Because it's basically like you're integrating everything from all parts of science and all parts of the universe to come up with this universal theory of everything pretty much and we just supply it in the...

Don't ever give me that kind of credit. I'm an idiot like everyone else.

It applies to everything in the physical realm when we're talking about it. I'm just curious, how do you explain that to people for somebody who maybe you're like really skeptical about, you know, being like, well, why do you do that? That seems like stupid, you know?

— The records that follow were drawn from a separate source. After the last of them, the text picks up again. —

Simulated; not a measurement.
{"formula": "Ba2Ag4Sn3Ge", "space_group": "P-4m2", "property": "optical response and colour of a metal", "method": {"name": "r²SCAN", "program": "dft", "known_error": "In our tests on 21 metals, its reflectance near 633 nm missed the measured one by 4 percentage points in the median, but by 19 to 28 in copper, TiN and AuAl₂, and in an earlier test by 38 in VN."}, "notes": ["The spectrum is that of independent particles, without local fields or spin–orbit coupling. The free electrons' damping isn't calculated, but taken as 0.1 eV. The transitions between bands are smeared by 0.1 eV, and their lifetimes, which would smooth peaks and dips, are left out.", "A reflectance is a flat surface's at normal incidence, and the colour is that of its mirror reflection in daylight. They and ε are means over polarisations. The film is free-standing and has that mean ε, and the sunlight is AM1.5G. The sphere is far smaller than the wavelength, and a value for a range is a mean over photon energy. The dip is the lowest clear local minimum from 390 to 750 nm, and its place is only rough.", "r²SCAN puts the filled d bands of Ag too high, so any transitions from them begin too low, in a true metal by some tenths of an eV.", "The lowest plasmon is taken as the first energy at which ε₁ rises through zero with an ε₂ under 2, or under 5 if that zero is sharp. The strongest peak of energy loss can lie far higher. Over 8 eV ε₁ often grazes zero, so the plasmon can be many eV wide, and another zero could have counted. Its energy hasn't been tested against measurement."], "values": {"unscreened_plasma_energy_of_free_electrons_eV": 4.62, "least_unscreened_plasma_energy_over_polarisations_eV": 3.31, "polarisation_of_plasmon_and_onset": "across c", "lowest_plasmon_eV": 10.85, "interband_onset_eV": null, "reflectance_percent": {"450 nm": 42, "550 nm": 43, "633 nm": 56, "650 nm": 59}, "permittivity_at_633_nm": {"ε1": -5.2, "ε2": 7.9}, "dip_in_reflectance": {"wavelength_nm": 510, "reflectance_percent": 34}, "interband_ε2": {"0.5 eV": 60, "0.75 eV": 33, "1 eV": 28, "1.25 eV": 16, "1.5 eV": 14, "2 eV": 7.5, "3 eV": 9.1, "5 eV": 6.0}, "plasmonic_quality_−ε1/ε2_at_633_nm": 0.67, "colour_CIELAB": {"L*": 72, "a*": 12, "b*": 5, "C*": 13}, "sunlight_absorbed_by_an_opaque_piece_percent": 38, "daylight_through_a_10_nm_film_percent": 49, "width_of_hyperbolic_range_eV": 0.0, "absorption_of_a_small_sphere_in_water_um2_per_um3": {"400 to 700 nm": 27, "700 to 1350 nm": 6.3}, "mean_interband_ε2_from_800_to_2500_nm": 27}, "structure": {"cell": {"a": 4.792, "c": 11.357}, "sites": [["Ba", "2g", 0, 0.5, 0.2523], ["Ag", "1a", 0, 0, 0], ["Ag", "1b", 0.5, 0.5, 0], ["Ag", "2g", 0, 0.5, 0.6257], ["Sn", "1c", 0.5, 0.5, 0.5], ["Sn", "2g", 0, 0.5, 0.8719], ["Ge", "1d", 0, 0, 0.5]], "relaxed_in": "r²SCAN", "starting_structure": "a calculated one from the Alexandria database"}, "ground_state": {"method": "r²SCAN", "program": "dft", "energy_above_hull_meV_per_atom": 57, "magnetic_order": "none"}, "notes_on_the_results": {"notes": ["The free electrons' plasma energy is 4.62 eV (5.1 across c and 3.3 along c). The plasmon is given for light polarised across c, where the crystal conducts best. That polarisation's ε₁ first rises through zero at 2.39 eV, but with an ε₂ of 6.9 that is too damped to count as a plasmon. The lowest zero that is sharp, or has little loss, is the plasmon at 10.85 eV.", "Up to 8 eV, the mean ε₂ of the transitions between bands has a local peak of 9.9 at 2.7 eV. For light polarised across c, the ε₂ of the transitions between bands is already over 1 at 0.3 eV, the lowest energy that is looked at, so no onset is given. A clear window, in which it stays under 1 just above the plasmon, is looked for only where the plasmon lies under 5 eV.", "At 633 nm, depending on the polarisation, it reflects 59% across c and 51% along c, a contrast of 8 points.", "Between 0.5 and 5 eV, a small sphere of it in water absorbs with its most prominent peak at 2.25 eV, where its cross-section for each volume is 33 μm² per μm³ and ε is −2.7 + 6.6i for the polarisation that absorbs most. By 5 eV that cross-section has risen further, to 81. The sphere's plasmon needs ε₁ near −3.5 and a small ε₂.", "From 2.64 eV to 4.13 eV, ε₁ is negative for one polarisation and positive for another, and that is the widest of several such stretches. But to count as hyperbolic it has to be larger in size than ε₂ in both, and no such range is 0.05 eV wide. Within that stretch it comes nearest at 2.76 eV, where ε is −1.4 + 9.7i across c and 2.2 + 8.4i along c."]}, "run_times": {"this_property": ["r²SCAN single point with independent-particle optics (10 atoms, 256 k-points, 128-point k-mesh for the optics, 160 bands, k·p interpolation between the k-points): 2.4 min on 4 vCPUs (AMD EPYC)."]}}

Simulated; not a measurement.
{"formula": "Pr2Ru3Ge5", "space_group": "P4/mnc", "property": "core-level shift in X-ray photoemission", "of": {"line": "Pr 3d", "reference": "fcc praseodymium, in space group 225"}, "method": {"name": "r²SCAN without spin–orbit coupling, with a core electron lifted to the Fermi level on one atom in a supercell of 80 atoms, and the valence electrons relaxed (ΔSCF). Our own script subtracts the reference crystal's result", "program": "VASP 6.6.1", "known_error": "We have set no line of Pr against a measurement, and it may miss by more than other elements' did. In our tests on 43 lines of metals it missed the measured shifts by 0.3 eV on average, and Pd's and Pt's in intermetallics were about 0.6 too high."}, "notes": ["The 4f shell of Pr is frozen as in the trivalent ion, so it neither screens a hole nor couples to it. A real line is a multiplet, and lies several eV away if the ion has another valence.", "A positive shift is a higher binding energy than the reference's. The initial-state part is from the level's depth in the ground state, and the screening part is positive where the hole is screened less well than in the reference. Satellites, vibrations and surfaces are left out.", "The level's depth is from the crystal's own cell, and the screening part from two runs of the supercell with the same settings, with the hole and without. There the hole's atom is a species of its own, and the others may have softer PAW files.", "The reference was calculated at its structure as relaxed in r²SCAN.", "The remaining notes are on the crystal's structure and ground state.", "Pr is calculated as trivalent, with its 4f electrons held in the core, so their moment and levels are left out. Its PAW file is pslibrary's, regenerated with an added f projector that was set by agreement with VASP."], "values": {"binding_energy_shift_eV": 0.19, "initial_state_part_eV": -0.3, "screening_part_eV": 0.5, "counted_from": "the Fermi level", "reference_counted_from": "the Fermi level"}, "structure": {"cell": {"a": 11.076, "c": 5.923}, "sites": [["Pr", "8h", 0.0704, 0.2342, 0], ["Ru", "4d", 0, 0.5, 0.25], ["Ru", "8h", 0.3557, 0.6238, 0], ["Ge", "4e", 0, 0, 0.2661], ["Ge", "8g", 0.1745, 0.6745, 0.25], ["Ge", "8h", 0.18, 0.4727, 0]], "relaxed_in": "r²SCAN", "starting_structure": "a measured one from the Crystallography Open Database"}, "ground_state": {"method": "r²SCAN", "program": "our DFT code", "energy_above_hull_meV_per_atom": 0, "magnetic_order_without_4f_moments": "none"}, "notes_on_the_results": {"notes": ["Only the shift is given, since we have no measured line of the reference to set a scale."]}, "run_times": {"this_property": ["VASP, r²SCAN ground state with its core levels, 2 runs: 20 s (1 atom, 18×18×18 k-mesh) and 27 min (40 atoms, 160 k-points) on 16 vCPUs (Intel Xeon).", "VASP, r²SCAN ΔSCF core-level binding energy from a ground state and a core-hole run, 2 runs (3×3×3 k-mesh): 2.3 min (27 atoms) and 26 min (80 atoms) on 16 vCPUs.", "Together these used 15 vCPU-hours.", "Its runs, timed or not, include those on its reference."]}}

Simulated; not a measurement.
{"material": "amorphous Sb₅₉Se₄₁", "family": "selector and phase-change alloys", "design": {"base": "Sb", "second": "Se", "second_percent": 41, "third": null, "third_percent": 0, "fourth": null, "fourth_percent": 0}, "nominal_atomic_percent": {"Sb": 59.0, "Se": 41.0}, "method": "One cell of this glass, which learned potentials quenched from the melt and DFT then relaxed. One cell's values scatter about the glass's. The melts were cooled under a load, which was chosen to bring six trial glasses near their measured densities. So fast a quench leaves more disorder than a real glass has, and the composition may really crystallise or unmix. VASP then calculated the cells in r²SCAN+rVV10 at one k-point, without spin. A cell counts as relaxed if no force is over 0.15 eV/Å. A learned potential proposes how the ions follow a strain or a field, and directions in which it slides are pinned. That can leave one cell's modulus a fifth too high. The moduli are Voigt's averages, an upper bound. Neighbours are counted within 0.4 Å of the sum of their covalent radii but not across four-membered rings, and their means are over the atoms. The mean bond length averages each kind of bond's median. The formation energy is from the elements' crystals and molecules, whose runs had their own cutoff and k-meshes, with no correction. The electrons' responses are plain r²SCAN's. The spectrum is of independent electrons on a finer mesh, with the empty bands raised by HSE06's shift. Tauc's line is fitted where α is 100,000 to 400,000 per cm. The index is at 1550 nm, from that spectrum alone. The index leaves out the defects' absorption, below the Tauc gap or under 0.25 eV in r²SCAN. A nearly gapless cell's index can be a fifth from the others'.", "check_against_measurements": {"summary": "Against measurements on chalcogenide films and glasses, this method's mean error, and its root-mean-square error in a change, were: density 3% low and 4% (32 cases, and 1 with no value); Young's modulus 14% low and 20% (32 cases); index 7% high and 11% (18 cases); dielectric constant κ 4% high and 24% (8 cases, and 2 with no value); Tauc gap 22% low and 29% (27 cases). Over amorphous materials of all sorts, they were 1% high and 2% for 50 bond lengths, and 1% high and 13% for 53 coordination numbers. Between like materials the Tauc gap did no better than predicting no change. There were too few cases to judge dielectric constant κ. No formation energy or thermal conductivity was compared.", "properties": {"density": {"bar": "met", "least_change_taken_as_resolved": "10%"}, "Young's modulus": {"bar": "missed, with an error in a change of 20%, against a bar of 13% and 44% for predicting no change", "least_change_taken_as_resolved": "22%"}, "refractive index": {"bar": "missed, with an error in a change of 11%, against a bar of 3.5% and 22% for predicting no change", "least_change_taken_as_resolved": "13%"}, "mean bond length": {"bar": "missed, with an error in a change of 2.7% among films, against a bar of 2% and 22% for predicting no change", "least_change_taken_as_resolved": "4%"}, "mean coordination number": {"bar": "missed, with an error in a change of 13% (15% among films), against a bar of 10% and 69% for predicting no change", "least_change_taken_as_resolved": "17%"}}, "failed": {"Tauc gap, between like materials": "an error in a change of 29%, against a bar of 9% and 24% for predicting no change"}}, "atoms_in_the_cell": {"Sb": 58, "Se": 40}, "density_g_per_cm3": 5.467, "youngs_modulus_gpa": 20.592, "mean_coordination": 2.714, "mean_bond_length_angstrom": 2.74, "formation_energy_ev_per_atom": -0.064, "static_dielectric_constant": 32.834, "refractive_index": 4.384, "tauc_gap_ev": 0.702, "bulk_modulus_gpa": 17.457, "shear_modulus_gpa": 7.9, "electronic_dielectric_constant": 16.124, "hse06_gap_between_levels_at_gamma_ev": 1.056, "failures": [], "structure_from_the_learned_potential": {"cubic_cell_side_angstrom": 14.332, "positions_angstrom": {"Sb": [[10.944, 5.063, 9.987], [1.149, 8.636, 7.539], [14.05, 2.066, 8.391], [6.736, 8.372, 14.173], [1.635, 5.031, 12.818], [9.109, 3.735, 1.979], [11.798, 7.09, 6.417], [3.691, 5.494, 9.329], [5.871, 14.16, 0.596], [7.525, 10.103, 8.184], [7.855, 6.818, 4.642], [3.031, 1.103, 13.803], [4.547, 1.704, 2.946], [3.65, 3.682, 4.937], [1.44, 12.654, 0.715], [2.764, 7.984, 14.115], [14.04, 9.593, 5.237], [4.635, 3.502, 13.342], [5.071, 5.426, 1.232], [0.542, 7.399, 3.485], [4.585, 10.191, 13.517], [1.796, 11.517, 4.826], [0.99, 2.285, 12.08], [11.008, 9.83, 5.802], [7.432, 0.91, 11.577], [10.943, 8.736, 0.226], [1.898, 6.445, 5.82], [6.224, 10.441, 3.604], [0.379, 9.263, 13.106], [2.55, 4.811, 2.452], [7.106, 2.326, 14.036], [2.545, 9.14, 2.39], [13.043, 7.963, 8.954], [7.367, 4.358, 10.023], [6.688, 1.576, 8.002], [9.46, 5.256, 6.499], [7.101, 8.53, 11.283], [6.292, 12.693, 12.411], [11.827, 12.188, 0.123], [0.272, 13.125, 11.081], [4.237, 13.552, 4.331], [13.136, 5.493, 12.734], [4.856, 7.327, 5.723], [11.856, 0.983, 2.563], [10.45, 1.201, 10.769], [9.048, 10.639, 11.825], [12.523, 10.828, 8.699], [0.951, 13.467, 6.85], [8.434, 13.23, 1.612], [12.503, 13.156, 5.916], [6.714, 4.399, 3.451], [10.549, 7.007, 3.426], [3.968, 13.719, 10.995], [14.014, 4.565, 5.418], [10.294, 2.701, 13.323], [1.894, 1.984, 1.933], [4.647, 12.667, 8.328], [9.064, 13.492, 6.298]], "Se": [[9.803, 13.832, 13.758], [2.019, 2.105, 9.648], [1.37, 2.508, 5.515], [6.146, 4.086, 7.654], [9.845, 2.914, 8.873], [0.908, 13.43, 3.264], [14.206, 10.479, 1.065], [4.685, 7.681, 8.371], [12.738, 3.408, 14.191], [10.717, 4.16, 3.993], [8.206, 1.565, 5.918], [12.779, 2.587, 10.648], [4.413, 0.604, 7.048], [9.19, 1.156, 2.865], [13.287, 7.211, 0.339], [13.701, 13.987, 13.975], [5.1, 1.77, 10.641], [1.055, 11.771, 8.821], [8.441, 10.341, 0.239], [10.552, 8.443, 12.042], [13.596, 4.585, 7.966], [8.333, 9.839, 5.797], [6.778, 12.958, 4.462], [11.639, 12.729, 2.681], [1.901, 11.471, 12.244], [4.809, 7.931, 2.876], [9.536, 6.685, 1.031], [5.441, 5.738, 11.302], [8.724, 6.393, 9.015], [4.858, 9.95, 5.83], [7.405, 12.806, 8.474], [11.097, 13.849, 8.021], [4.45, 11.853, 2.112], [4.767, 9.681, 10.961], [12.322, 1.295, 5.077], [1.748, 6.597, 10.728], [9.912, 9.89, 9.164], [12.433, 11.718, 11.185], [10.621, 9.739, 3.262], [9.585, 4.994, 12.247]]}}, "structure_relaxed_by_dft": {"cubic_cell_side_angstrom": 14.588, "positions_angstrom": {"Sb": [[10.679, 5.247, 10.266], [0.994, 9.21, 7.142], [14.537, 2.271, 8.779], [6.84, 8.832, 0.092], [1.547, 5.201, 13.156], [9.32, 3.698, 2.14], [12.134, 7.26, 6.279], [3.381, 5.611, 9.19], [6.101, 14.272, 0.962], [7.738, 9.921, 8.313], [8.009, 6.881, 4.886], [3.191, 1.308, 14.302], [4.796, 1.756, 3.391], [3.93, 3.965, 5.057], [1.608, 12.764, 0.412], [2.929, 8.209, 14.217], [14.167, 10.014, 4.706], [5.02, 3.431, 13.741], [5.356, 5.431, 1.252], [0.357, 7.622, 3.246], [4.648, 10.601, 14.019], [1.853, 11.896, 4.64], [1.091, 2.329, 12.545], [11.323, 10.027, 5.757], [7.841, 0.706, 12.062], [11.254, 8.822, 0.251], [1.778, 6.916, 5.608], [6.216, 10.389, 3.718], [0.529, 9.355, 12.996], [2.791, 4.951, 2.524], [7.358, 2.123, 14.559], [2.5, 9.284, 2.284], [13.311, 8.401, 8.738], [6.894, 4.454, 10.046], [7.104, 1.235, 8.011], [9.819, 5.197, 6.408], [7.136, 8.616, 11.748], [6.496, 12.897, 13.02], [12.2, 12.265, 14.545], [0.163, 13.204, 10.987], [4.508, 13.938, 5.001], [13.315, 5.515, 12.911], [4.724, 7.548, 6.018], [12.11, 0.765, 2.115], [10.913, 1.323, 11.023], [9.134, 10.698, 12.057], [12.213, 11.134, 8.71], [0.762, 13.851, 6.66], [8.741, 13.348, 1.774], [12.612, 13.784, 5.73], [6.931, 4.519, 3.573], [10.521, 7.25, 3.501], [4.174, 13.903, 11.597], [14.537, 4.645, 5.709], [10.51, 2.756, 13.588], [2.152, 2.122, 2.266], [4.782, 11.918, 9.498], [9.077, 14.277, 6.489]], "Se": [[10.097, 13.995, 14.151], [2.212, 2.266, 10.152], [1.764, 2.749, 5.983], [5.641, 4.454, 7.814], [9.854, 2.956, 9.307], [1.092, 13.635, 2.825], [0.029, 10.631, 0.749], [3.952, 8.063, 8.496], [12.848, 3.547, 14.532], [10.982, 4.301, 4.132], [8.044, 1.978, 5.745], [13.15, 2.772, 10.936], [4.771, 0.084, 7.471], [9.602, 1.096, 3.017], [13.539, 7.399, 0.122], [14.075, 14.105, 13.975], [5.587, 1.433, 10.923], [0.495, 12.05, 8.538], [8.692, 10.696, 0.266], [10.673, 8.538, 12.365], [14.03, 4.779, 8.224], [8.681, 10.53, 6.034], [6.87, 12.994, 4.605], [12.036, 12.793, 2.514], [1.894, 11.474, 11.899], [4.686, 8.027, 3.058], [9.738, 6.825, 1.066], [4.978, 5.814, 11.225], [8.573, 6.367, 9.218], [4.891, 10.154, 5.993], [7.34, 12.263, 9.417], [11.433, 0.475, 7.627], [4.665, 11.751, 2.057], [4.813, 9.791, 11.277], [13.275, 1.311, 4.361], [1.471, 6.665, 11.027], [10.054, 9.604, 9.484], [12.589, 11.817, 11.284], [10.531, 9.923, 3.307], [9.589, 4.972, 12.63]]}}, "run_times": ["melt and quench on a learned NEP in LAMMPS, and an anneal on PET-MAD-S 1.6, 6 runs (98 to 102 atoms): 809 to 1,423 s each on 4 vCPUs (AMD EPYC, Intel Xeon).", "r²SCAN+rVV10 relaxation in VASP, 6 runs (98 to 102 atoms): 457 to 1,535 s each on 16 vCPUs (AMD EPYC, Intel Xeon).", "r²SCAN response to a field in VASP, 3 runs (98 to 102 atoms): 2,495 to 3,554 s each on 16 vCPUs (AMD EPYC, Intel Xeon).", "r²SCAN+rVV10 force constants in VASP, 3 runs (98 to 102 atoms): 390 to 673 s each on 16 vCPUs (AMD EPYC, Intel Xeon).", "r²SCAN+rVV10 elastic constants in VASP, 6 runs (98 to 102 atoms): 691 to 1,235 s each on 16 vCPUs (AMD EPYC, Intel Xeon).", "HSE06 levels in VASP, 4 runs (98 to 102 atoms): 150 to 266 s each on 16 vCPUs (AMD EPYC, Intel Xeon).", "r²SCAN optical spectrum in VASP, 4 runs (98 to 102 atoms): 394 to 894 s each on 16 vCPUs (AMD EPYC, Intel Xeon).", "r²SCAN response to a field in VASP, with no result: 76 s on 16 vCPUs (Intel Xeon)."]}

So first of all, you need to know who you're talking to. The rule is you meet them at their story and ask them questions like, 'How do you think it happens?' Then you can find out more about how they're thinking. I understand the whole lever-and-pulley thing because it looks that way. But then you encounter problems when you recognize that if we're levers and pulleys, there must be fulcrums. But there are no fulcrums—joints don't actually touch; there's fluid between them. If joints don't touch, there can't be a fulcrum. If there are no fulcrums, there are no levers. If there are no levers, how do you move? That leads to the conversation. Again, it's not about being insulting or saying I'm smarter; it's just a matter of saying, 'I understand that perspective, but I don't agree with it for this reason.' You just have to provide reasoning. I'm all for being skeptical; I try to be as skeptical as I can. My greatest battle is fighting my own biases. I'm aware they exist, but I'm human, so it's difficult to overcome them. You have those conversations with yourself too, though it's easier in your own head than with someone else. You have to meet them wherever they are, and the easiest thing is to ask questions with great kindness. There's nothing wrong with offering your perspective: 'My perspective is this because...' You also don't have to pretend certainty. It's fine to say, 'I'm not really sure how to answer that, but...' followed by your reasoning. I have no qualms about being wrong—I'm sure some of what I express is wrong, but right now it makes sense to me and is useful in my decision making. When bumping into someone skeptical, applaud them. Being skeptical is part of being a critical thinker; that's what I'm doing when I talk. I'm not taking anything at face value. You tell me something happens, and I think, 'Okay, but I have reasons to believe otherwise.' It's about gathering more information and integrating it into one large model. It doesn't matter where you start—there's no right or wrong.

It's like, you tell me that this happens, but I have reasons to believe otherwise. Right. And again, it's just getting more and more information and then trying to, as you said, integrate all of this into one large model. So it doesn't matter. And, you know, there's nothing wrong with starting wherever you start. There's no right. There's no wrong.